A Day for Closing Short Positions

If you've been short recently, and I certainly hope you've been, today may have been a good day to unwind and take profits. I closed the last of my short positions late in the day when it became apparent that a Graveyard Doji was forming on the S&P 500.

For those new to Japanese Candlestick analysis, a Graveyard Doji is formed on a day where the price opens AND closes at or near the low of the day with a big intraday move higher. In a downtrend this is deemed a possible bullish reversal. It does require a confirmation the next day and in and of itself is not always worthy of using as the basis of a trade.

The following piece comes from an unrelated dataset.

Within ML-DFT (r2SCAN), Ni4AuAl3 (space group P4/mmm, no. 123) is found to have a 700–1350 nm absorption cross section per volume of a sphere in water in the small-particle limit of 6.15 μm²/μm³. Within ML-r²SCAN+rVV10, KCeCuTe4 (space group P4/nmm, no. 129) is found to have a 700–1350 nm absorption cross section per volume of a sphere in water in the small-particle limit of 8.04 μm²/μm³. LuCu3 (space group Pmmn) was studied in ML-DFT (r2SCAN), where its 700–1350 nm absorption cross section per volume of a sphere in water in the small-particle limit equals 4.45 μm²/μm³. Within ML-DFT (r2SCAN), Pt6Sn2B (space group P-62m, no. 189) is found to have a 700–1350 nm absorption cross section per volume of a sphere in water in the small-particle limit of 3.97 μm²/μm³. Within ML-DFT (r2SCAN), La2Rh4AlSn3 (space group P-4m2, no. 115) is found to have a 700–1350 nm absorption cross section per volume of a sphere in water in the small-particle limit of 6.92 μm²/μm³. Within ML-DFT (r2SCAN), Y2Mg3As (space group Fmmm, no. 69) is found to have a 700–1350 nm absorption cross section per volume of a sphere in water in the small-particle limit of 6.44 μm²/μm³. Ba2SrLi3 (space group P4/mmm, no. 123) was studied in ML-DFT (r2SCAN), where its 700–1350 nm absorption cross section per volume of a sphere in water in the small-particle limit equals 11.3 μm²/μm³. AuPtNi3 (space group C2/m, no. 12) was studied in ML-DFT (r2SCAN), where its 700–1350 nm absorption cross section per volume of a sphere in water in the small-particle limit equals 3.26 μm²/μm³. LaNi4AlGa2 (space group R-3m) was studied in ML-DFT (r2SCAN), where its 700–1350 nm absorption cross section per volume of a sphere in water in the small-particle limit equals 4.76 μm²/μm³. Within ML-DFT (r2SCAN), Mg2Ga4Fe5Ni2Ir3 (space group P1, no. 1) is found to have a 700–1350 nm absorption cross section per volume of a sphere in water in the small-particle limit of 4.68 μm²/μm³. URu2GeN (space group Cmcm, no. 63) was studied in ML-DFT (r2SCAN), where its 700–1350 nm absorption cross section per volume of a sphere in water in the small-particle limit equals 4.23 μm²/μm³. Within ML-DFT (r2SCAN), Cu2TeF (space group Imma, no. 74) is found to have a 700–1350 nm absorption cross section per volume of a sphere in water in the small-particle limit of 9.0 μm²/μm³. Within ML-DFT (r2SCAN), GdN2 (space group I4/mmm) is found to have a 700–1350 nm absorption cross section per volume of a sphere in water in the small-particle limit of 4.78 μm²/μm³. La2Mo2C3 (space group C2/m, no. 12) was studied in ML-DFT (r2SCAN), where its 700–1350 nm absorption cross section per volume of a sphere in water in the small-particle limit equals 5.96 μm²/μm³. Within ML-DFT (r2SCAN), SrAl9PtRh (space group P31m) is found to have a 700–1350 nm absorption cross section per volume of a sphere in water in the small-particle limit of 5.22 μm²/μm³. UAg2 (space group C2/m, no. 12) was studied in ML-r²SCAN+rVV10, where its 700–1350 nm absorption cross section per volume of a sphere in water in the small-particle limit equals 4.58 μm²/μm³. BP2Ir2Pt4 (space group P63/mmc, no. 194) was studied in ML-DFT (r2SCAN), where its 700–1350 nm absorption cross section per volume of a sphere in water in the small-particle limit equals 4.96 μm²/μm³. Within ML-DFT (r2SCAN), BaSrLa2Au (space group P2/m) is found to have a 700–1350 nm absorption cross section per volume of a sphere in water in the small-particle limit of 6.37 μm²/μm³. Within ML-DFT (r2SCAN), Ba6Sr9Cu3Ru2Au5 (space group P21/m, no. 11) is found to have a 700–1350 nm absorption cross section per volume of a sphere in water in the small-particle limit of 7.67 μm²/μm³. BaCa2LaAl4In4 (space group I4/mmm) was studied in ML-DFT (r2SCAN), where its 700–1350 nm absorption cross section per volume of a sphere in water in the small-particle limit equals 4.32 μm²/μm³. Within ML-DFT (r2SCAN), CaY2Zn2 (space group P4/mbm) is found to have a 700–1350 nm absorption cross section per volume of a sphere in water in the small-particle limit of 5.63 μm²/μm³. Within ML-DFT (r2SCAN), Y2AsTe (space group I41/amd) is found to have a 700–1350 nm absorption cross section per volume of a sphere in water in the small-particle limit of 20.3 μm²/μm³. Y2GaSn (space group Amm2, no. 38) was studied in ML-DFT (r2SCAN), where its 700–1350 nm absorption cross section per volume of a sphere in water in the small-particle limit equals 7.42 μm²/μm³. La3Ni4Sb4 (space group Immm, no. 71) was studied in ML-DFT (r2SCAN), where its 700–1350 nm absorption cross section per volume of a sphere in water in the small-particle limit equals 6.31 μm²/μm³. Within ML-DFT (r2SCAN), HoRh2W2 (space group I4/mmm, no. 139) is found to have a 700–1350 nm absorption cross section per volume of a sphere in water in the small-particle limit of 4.58 μm²/μm³. Within ML-DFT (r2SCAN), CaLa2YNi (space group P4/mmm, no. 123) is found to have a 700–1350 nm absorption cross section per volume of a sphere in water in the small-particle limit of 6.05 μm²/μm³. Hf3Cr2Mn7 (space group R-3m, no. 166) was studied in ML-DFT (r2SCAN), where its 700–1350 nm absorption cross section per volume of a sphere in water in the small-particle limit equals 4.37 μm²/μm³. La2UCoNi4C3 (space group I41/amd, no. 141) was studied in ML-DFT (r2SCAN), where its 700–1350 nm absorption cross section per volume of a sphere in water in the small-particle limit equals 5.01 μm²/μm³. Within ML-DFT (r2SCAN), Y2Rh4Zn2B (space group I4/mmm, no. 139) is found to have a 700–1350 nm absorption cross section per volume of a sphere in water in the small-particle limit of 5.53 μm²/μm³. Fe5In2Sb (space group I4/mmm, no. 139) was studied in ML-DFT (r2SCAN), where its 700–1350 nm absorption cross section per volume of a sphere in water in the small-particle limit equals 4.98 μm²/μm³. MgRh8S16 (space group P-3m1) was studied in ML-r²SCAN+rVV10, where its 700–1350 nm absorption cross section per volume of a sphere in water in the small-particle limit equals 5.40 μm²/μm³. Within ML-DFT (r2SCAN), YTaSc4 (space group F-43m) is found to have a 700–1350 nm absorption cross section per volume of a sphere in water in the small-particle limit of 4.89 μm²/μm³.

However, there were other factors that led me to close out all my shorts. Pull up a daily chart of the S&P and you can see a potential higher low might be carving itself out on the MACD Histogram while the S&P might be heading to a lower low. Such a Histogram divergence will often presage a major reversal and would be very bullish in the near term. These are good signals for profitable shorts to be prudent and lock in profits before the "pucker factor" gets too high.

My thesis is the market will make a lower low in the next two weeks (with divergences as we are highly, highly oversold) to complete this leg down with a subsequent rally to retest the neckline of the Head and Shoulders pattern. After that rally is complete we should return to the primary downtrend.

Although I believe a short-term reversal to be imminent, there's no way on God's green Earth I'm going long until I see a LOT more confirmation. And even then, it would be a small, tight trade since it would be against the primary trend. Trade safely always. Talk to you all again soon!